The availability of new technology and approaches is often the beginning of a new set of challenges for IT professionals. The real trick is in finding out how to get the benefits of improvements while staying within the harsh constraints of budgets, human resources, time, expertise, and business requirements. Studies have shown that storage-related costs are often the largest component of a virtualized data center environment. Capacity needs are always growing, and it seems like data always finds a way to fill (or exceed) the amount of available storage. Performance bottlenecks are common as applications requesting ever-increasing numbers of IOps and throughput. And, the potential costs of data loss are increased as more eggs are stored in each basket. Mix in the issue of limited budgets, and it seems like an insurmountable challenge.
Assuming that you can’t simply ignore your existing investments and buy into a completely new storage architecture, let’s look at some ways in which you can improve your environment.

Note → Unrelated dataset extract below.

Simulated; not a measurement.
{"formula": "MgSb2O6", "space_group": "P4_2/mnm", "property": "refractive index and optical absorption", "method": {"name": "r²SCAN by independent particles, moved to HSE06's gap, without excitons, local fields, phonons or spin–orbit coupling", "program": "dft", "known_error": "In our tests on 54 crystals with direct gaps over 1.2 eV, it missed the refractive index measured below the gap by 3% on average, while Abbe numbers were about a quarter too high, and absorption near the edge was often only half the measured."}, "notes": ["If p, d or f levels of Sb form a band edge, spin–orbit coupling mixes them, which can brighten a weak or forbidden transition, though not one that parity forbids, and can shrink the spread between polarisations.", "The onsets share the error of HSE06's gap. In our tests on 31 oxides and halides of Zn, Cd, Ga, In, Ge, Sn or Sb, HSE06's gap was nearly always narrower than the measured one, by 0.55 eV on average.", "The remaining notes are on the crystal's structure and ground state.", "The gap in r²SCAN is typically 20 to 30% too narrow, by our tests."], "values": {"refractive_index_at_long_wavelengths": 1.89, "electronic_permittivity": 3.58, "refractive_index_at_589_nm": 1.92, "refractive_index_at_589_nm_by_polarisation": {"across c": 1.9, "along c": 1.98}, "birefringence_at_long_wavelengths": 0.081, "birefringence_at_589_nm": 0.08, "abbe_number": 37, "onset_of_direct_absorption_at_1_per_μm_eV": 3.97, "onset_above_band_gap_eV": 0.77, "onset_of_direct_absorption_at_10_per_μm_eV": 5.08, "direct_absorption_at_589_nm_per_μm": 0, "efficiency_of_an_ideal_solar_cell_0.5_μm_thick_by_direct_absorption_percent": 0.1}, "measured": ["The measured optical gap is 4.05 eV, the middle of three measurements from 3.86 to 4.3 eV, at an unstated temperature, taken here to be of the form with space group P4_2/mnm (quoted by Claes et al., Chemistry of Materials, 2026).", "A measured optical gap includes the effect of vibrations, which usually narrow it, by as much as 1 eV in the widest gaps. The exciton's binding lowers it too, and only some calculations include that. It can lie above a calculated one where the gap is indirect or forbidden, or where it is read from a Tauc plot, which depends on the kind of transition that is assumed.", "Measured: refractive index 1.885 (bystromite, at 589 nm).", "Measured: refractive index 1.908 (byströmite, at 589 nm, in the basal plane).", "Measured: refractive index 1.915 (byströmite, at 589 nm, along c)."], "structure": {"cell": {"a": 4.668, "c": 9.264}, "sites": [["Mg", "2a", 0, 0, 0], ["Sb", "4e", 0, 0, 0.3323], ["O", "4f", 0.3101, 0.3101, 0], ["O", "8j", 0.3016, 0.3016, 0.328]], "relaxed_in": "r²SCAN", "starting_structure": "a measured one from the Crystallography Open Database"}, "ground_state": {"method": "r²SCAN", "program": "dft", "energy_above_hull_meV_per_atom": 0, "magnetic_order": "none"}, "notes_on_the_results": {"notes": ["Every transition is moved up by 1.09 eV, which makes the least direct gap 3.20 eV, as in HSE06. That is also its band gap.", "The transition across r²SCAN's least direct gap, at Γ, is forbidden or nearly so: its Kane energy 2|p|²/m is under 0.01 eV. The first transition at that point whose mean Kane energy is 1 eV or more lies 0.74 eV higher.", "Direct absorption that is under 1 per μm, but can still matter in a thick piece, begins at the least direct gap of 3.20 eV.", "Some polarisation reaches 1 per μm at 3.96 eV, and at 4.82 eV all of them do, a spread of 0.86 eV. By axis, it is first reached at 3.96 eV across c and 4.82 eV along c.", "Up to 10 eV, the mean ε₂, smoothed, has a peak of 2.7 at 8.5 eV."]}, "run_times": {"this_property": ["HSE06 single point (18 atoms, 75 k-points): 35 s on 16 vCPUs (AMD EPYC).", "r²SCAN single point with independent-particle optics, 2 runs (18 atoms, 72 k-points): 7 s (1 k-point for the optics, 25 empty bands) and 61 s (48 empty bands) on 4 vCPUs (AMD EPYC).", "Together these used 14 vCPU-minutes."]}}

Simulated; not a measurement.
{"formula": "CsCuS4", "space_group": "P2_12_12_1", "property": "point defect", "of": {"defect": "interstitial H"}, "method": {"name": "r²SCAN+rVV10 supercell at one k-point, searched from several starting structures in PBEsol, corrected for its size, and set against HSE06's band edges", "program": "VASP 6.6.1, with our DFT code for the band edges and the permittivity, and pydefect 0.10.1 for the correction"}, "notes": ["Charges from +1 to −1 were calculated, in a supercell of 48 atoms whose images lie 10.2 Å apart. There, at one mean-value k-point, away from Γ, VASP relaxed twelve defect structures with PBEsol, and then, with r²SCAN+rVV10, the best at each charge that the defect held. A relaxation stops, often at its first step in the second functional, once it is predicted to gain under 4 meV more in the first or 8 meV in the second, and that gain is counted. One that runs out of steps may have up to 50 meV left. The size correction (after Kumagai and Oba) uses a static permittivity of 5.4 to 8.6 by axis.", "Only its likeliest places were calculated, so a lower one may have been missed. Only the nearest neighbours are listed, so longer bonds may be left out. HSE06 often makes so wide a gap too narrow, by a few tenths of an eV or, in the widest, by over 2 eV, so levels may lie further from one edge or both than is given, and one just inside the true gap may be missed. The edges' error also passes into the formation energies of charged states, and of those with a shallow or localised carrier.", "The remaining notes are on the crystal's structure and ground state.", "r²SCAN+rVV10 puts Cu's and Ag's filled d levels too high, so such a compound's gap is typically 0.6 to 1.1 eV too narrow, and can close."], "caution": "Some of these results are doubtful; see the notes after them.", "values": {"host_band_gap_eV": 2.85, "stable_charges": [1, 0, -1], "transition_levels": [{"charges": "+1/0", "above_valence_band_eV": 0.61, "below_conduction_band_eV": 2.24}, {"charges": "0/-1", "above_valence_band_eV": 1.23, "below_conduction_band_eV": 1.62}], "formation_energy_with_fermi_level_at_valence_band_top_eV": {"+1": 0.51, "0": 1.12, "-1": 2.35}, "formation_energy_with_fermi_level_in_mid_gap_eV": 0.92, "growth_for_these_energies": {"favours_the_defect": "most", "chemical_potentials_from_elements_at_0_K_eV": {"H": -0.71}, "in_equilibrium_with": ["H₂ gas at 1000 K and 1 bar"]}, "unpaired_electrons": {"+1": 0, "0": 1, "-1": 0}, "capture_of_a_carrier": {"charge_before": 0, "captures": "electron", "zero_phonon_line_eV": 1.62, "relaxation_energy_eV": 0.25, "mean_phonon_energy_meV": 30, "huang_rhys_factor": 8.3, "classical_barrier_to_nonradiative_capture_eV": 1.89, "emission_peak_if_radiative_eV": 1.37, "emission_width_at_300_K_eV": 0.28}}, "structure": {"cell": {"a": 5.208, "b": 8.713, "c": 13.472}, "sites": [["Cs", "4a", 0.1633, 0.0713, 0.3353], ["Cu", "4a", 0.0338, 0.1423, 0.0623], ["S", "4a", 0.0682, 0.568, 0.9239], ["S", "4a", 0.1212, 0.706, 0.5926], ["S", "4a", 0.1506, 0.3597, 0.8486], ["S", "4a", 0.1818, 0.9007, 0.0963]], "relaxed_in": "r²SCAN+rVV10", "starting_structure": "a measured one from the Crystallography Open Database"}, "ground_state": {"method": "r²SCAN+rVV10", "program": "our DFT code", "energy_above_hull_meV_per_atom": 5, "magnetic_order": "none"}, "notes_on_the_results": {"notes": ["Aligned by the mean electrostatic potential, HSE06's valence-band top lies 0.55 eV below r²SCAN+rVV10's, and its conduction-band bottom 0.31 eV above r²SCAN+rVV10's, whose gap is 1.99 eV with the supercell's settings. Unless it is said below, a deep level stays put while those edges move, so its depth changes by that edge's shift.", "At a charge of +1, it has 1 S at 1.35 Å. At a charge of 0, with one unpaired electron and 66% of the atoms' spin on one Cu and three S, it has 1 S at 1.41 Å. At a charge of −1, it has 1 S at 1.40 Å.", "At a charge of 0 the defect can capture an electron from the conduction-band bottom, which frees 1.62 eV. The atoms then move, by 2.9 amu^½ Å in mass-weighted distance, and give 0.25 eV to phonons, so the emission peaks at 1.37 eV. Of that relaxation, 0.08 eV is the correction for the cell's size, mostly for the ions' polarisation beyond it. The motion and its forces are only those within the cell. By the forces that set off that motion, the phonons' mean energy is 30 meV, and so the Huang–Rhys factor is 8.3. That makes the band 0.20 eV wide at half its height in the cold, and 0.28 eV at 300 K. The two states' parabolas cross 1.9 eV up, which is the classical barrier to capture without light. Any error in HSE06's gap passes into these energies. Stiff modes rule the phonons' mean energy, so the Huang–Rhys factor is a lower bound. The electron is taken from its band's edge, though by this method it first traps itself in this crystal, by 0.94 eV, which would lower the zero-phonon line by as much. In our tests in GaN, this method's emission peaks were 0.15 to 0.9 eV too low.", "H is bonded at −1 as it is at +1, so it isn't a hydride there, and the two electrons are on the host.", "H₂ is taken as no richer than at 1000 K and 1 bar, and all else is at 0 K. Steam and hydrogen's other gaseous compounds are counted only as solids at 0 K, so in a crystal that hydrogen reduces easily the true formation energy is higher. With the Fermi level less than 0.50 eV below the conduction-band bottom its energy is below zero, so it would form until it had pushed the Fermi level back."], "on_the_method": {"known_error": "This sort of defect wasn't checked systematically, but donors' levels deeper than 0.1 eV were 0.4 eV from measured ones on average, and anion vacancies' 0.6 eV; formation energies were 0.5 eV off for Schottky and Frenkel pairs, nearly all in halides, and a like calculation of neutral oxygen vacancies was 0.8 eV off."}}, "run_times": {"this_property": ["Our DFT code, r²SCAN single point (24 atoms, 16 k-points): 16 s on 4 vCPUs (AMD EPYC).", "Our DFT code, r²SCAN single point (24 atoms, 60 k-points): 18 s on 16 vCPUs (AMD EPYC).", "Our DFT code, r²SCAN single point with band energies, 3 runs (24 atoms, 16 k-points): from 12 s (bands at 19 k-points) to 35 s (bands at 48 k-points) on 16 vCPUs (AMD EPYC), summing to 64 s.", "Our DFT code, HSE06 single point with band energies (24 atoms, 20 k-points, bands at 3 k-points): 5.0 min on 32 vCPUs (Intel Xeon).", "Our DFT code, r²SCAN single point with band energies (24 atoms, 54 k-points, bands at 4 k-points): 11 s on 16 vCPUs (AMD EPYC).", "Our DFT code, r²SCAN DFPT Γ-point phonons, permittivity and Born charges with their ground state (24 atoms, 30 k-points, further k-points of its own for the field's response): 2.4 min on 16 vCPUs (AMD EPYC).", "pydefect, finite-size charge corrections, 14 runs: 2 to 3 s each on 4 vCPUs, summing to 32 s.", "Its runs, timed or not, include those on the perfect crystal, and any on an element, but not those behind its hull of competing phases."]}}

First and foremost, I think it’s most important for data center administrators to collect and question their storage requirements. All too often, all workloads are deployed with the same level of performance, availability, and capacity requirements. In most environments, storage is sliced up, combined, and served to developers, end-users, and customers, based on their stated requirements. Ideally, everyone would prefer Tier 1, Enterprise-Grade, Lightning-Fast Storage. But what are the real requirements? Obviously, they’ll differ, and organizations should consider purchasing and deploying resources based on these requirements. Figure 1 shows an example of storage-related tiers and their service levels (in general terms).
Figure 1: Defining Storage Tiers and their Service Levels (Example)
Organizations can take the same approach for other areas, including network performance, backup and disaster recovery, and priority for CPU and memory resources. The key is to provide only what’s really required, and the goal is to reduce costs while still meeting users’ requirements.
Data center administrators can also make the never-ending requests for more and better storage a shared struggle with the rest of the business. As a first step, IT staff can present basic reports that show how much storage each department or workgroup is using (and its associated costs). Taking this a step further would require implementing charge-backs, where IT “bills” its internal customers for the resources they use. IT could present varying levels of SLAs (as shown above in Figure 1), each with its own set of costs and performance levels.
Finally, it’s important to keep in mind that organizations don’t have to do it all themselves. Cloud-based partners can provide additional capacity on a pay-as-you-go basis. The numerous benefits include low (or no) capital expenses, and minimal hardware management overhead. Cloud-based storage can also be used for disaster recovery.
The storage problem isn’t going to go away, but there are many different approaches, tools, and technology available to help manage it. In this post, I presented some readily-available methods of phasing in new storage-related features without throwing out existing investments.